▶ _Prompt_:
According to the post about the Azure DevOps build policy, which file does the path filter exclude?

━━━━━ Text provided

Marco Amersfoort
Marco Amersfoort

Reputation: 23

Azure DevOps Pull-Request: Additional commits in a existing Pull-Request trigger rebuilds, ignoring the Path filter in the Build Policy

I've created a build policy to run a CI pipeline if a part of the codebase has been changed. I want to excluded files from retriggering a build.

The path filter includes everything, but excludes the README.md file

When creating a pull-request with changes in the README.md file, the build is not triggered (as expected).

When creating a pull-request with changes in other files, the build triggered (as expected)

When creating a pull-request with a change in another file, the build is triggered, but when I commit a change to the README.md file, it fails the current build and starts a new build. (not expected, I expect the path filter to prevent a rebuild because the file should be ignored for this build)

It seems the build policy path filter only works when creating the pull request.

Is there a way to commit files to an existing pull-request without triggering a rebuild?

━━━━━━━━━━
━━━━━ Data under study

Relaxed point defects in TeBa2AgBi (P63/mmc)

Each is one defect in a periodic cell, named by the atoms that it adds and removes. Nearby atoms may have rearranged, and its site needn't be the most stable one. Unless it was free, the lattice is the bulk crystal's, which may come from another functional.

One Ag vacancy (Ag13Ba28Bi14Te14), relaxed in r2SCAN+rVV10:
69
Lattice="9.9053 8.5782 0 2.4763 -12.8673 0 0 0 -17.3498" pbc="T T T"
Te 4.945 -8.58 -17.347
Te 2.478 -4.282 -17.347
Te 7.434 -4.295 -17.347
Te 4.946 -0.003 -17.346
Te 9.911 -0.004 -17.346
Te 7.43 4.296 -17.346
Ba 2.476 -10.049 -15.314
Ba 4.953 -5.719 -15.333
Ba 9.941 -5.699 -15.314
Ba 2.441 -1.409 -15.314
Ba 7.433 -1.436 -15.325
Ba 4.945 2.859 -15.325
Ba 9.908 2.866 -15.325
Ag 4.971 -8.605 -13.012
Bi 2.485 -7.163 -13.012
Bi 7.437 -7.134 -13.012
Ag 2.444 -4.292 -13.012
Ag 7.443 -4.26 -13.012
Bi 4.936 -2.86 -13.012
Bi 9.945 -2.882 -13.012
Ag 4.933 0.022 -13.012
Ag 9.895 -0.028 -13.012
Bi 2.437 1.407 -13.012
Bi 7.429 1.43 -13.012
Ag 7.458 4.295 -13.012
Bi 9.905 5.764 -13.012
Ba 2.476 -10.049 -10.711
Ba 4.953 -5.719 -10.691
Ba 9.941 -5.699 -10.711
Ba 2.441 -1.409 -10.711
Ba 7.433 -1.436 -10.7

━━━━━━━━━━

▶ _Solution below_:
The README.md file